AI-Driven Energy Forecasting Enhancing Smart Grid Efficiency with LSTM Networks
Vincent Omollo Nyangaresi
Abstract
Energy consumption forecasting is an important key to smart grid, energy stability, and sustainable energy development. With the adaptation of the new energy system with a high level of renewable energy the forecast of energy demand becomes more complicated because of variability and nonlinearity in time series. The forecasting complexities in each of these environments are discussed and this study is focused on the use of Artificial Intelligence (AI) particularly the Long Short-Term Memory (LSTM) networks. LSTM are especially appropriate for time series forecasting because the function can recognize long-time dependencies for complex non-linear relations between given data sets. Compared with such statistical models as ARIMA, LSTMs perform much better in terms of irregularity inherent to the fluctuations in energy consumption trends. The work also combines the energy data collected from the real-world energy systems and environmental factors such as weather conditions, time difference, and the effects of holidays on energy consumption. To compare the LSTM model to some baseline methods, a large number of experiments were performed. Forecasting accuracy was evaluated using Metrics including; MAE (Mean Absolute Error), MSE (Mean Squared Error), and R-squared. The results show that there is a massive enhancement in the prediction of reliability and present the fact that LSTM model can learn different and varying data streams.

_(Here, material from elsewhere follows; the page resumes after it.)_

First-principles data

Q: What does DD-PBE0 give for the molecular O2 interstitial defect in low-density a-InGaZnO4 (5.24 g/cc) (remark: a learned potential made the glass; not checked against measurements, and a related check on crystals missed)?
A: The standard deviation over sites beside voids of the effective correlation energy U is 0.49 eV.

Furthermore, the study examines the impact of accurate energy forecasting in the deployment of renewable energy into smart grid, energy management and low operational expenses. This study therefore emphasizes on the impact of such AI-based models as LSTM in enhancing a smart grid technology for efficient energy control. The study presents promising results that will foster and inform further research on the use of AI technologies for tackling new emergent complexities in sustainable energy systems.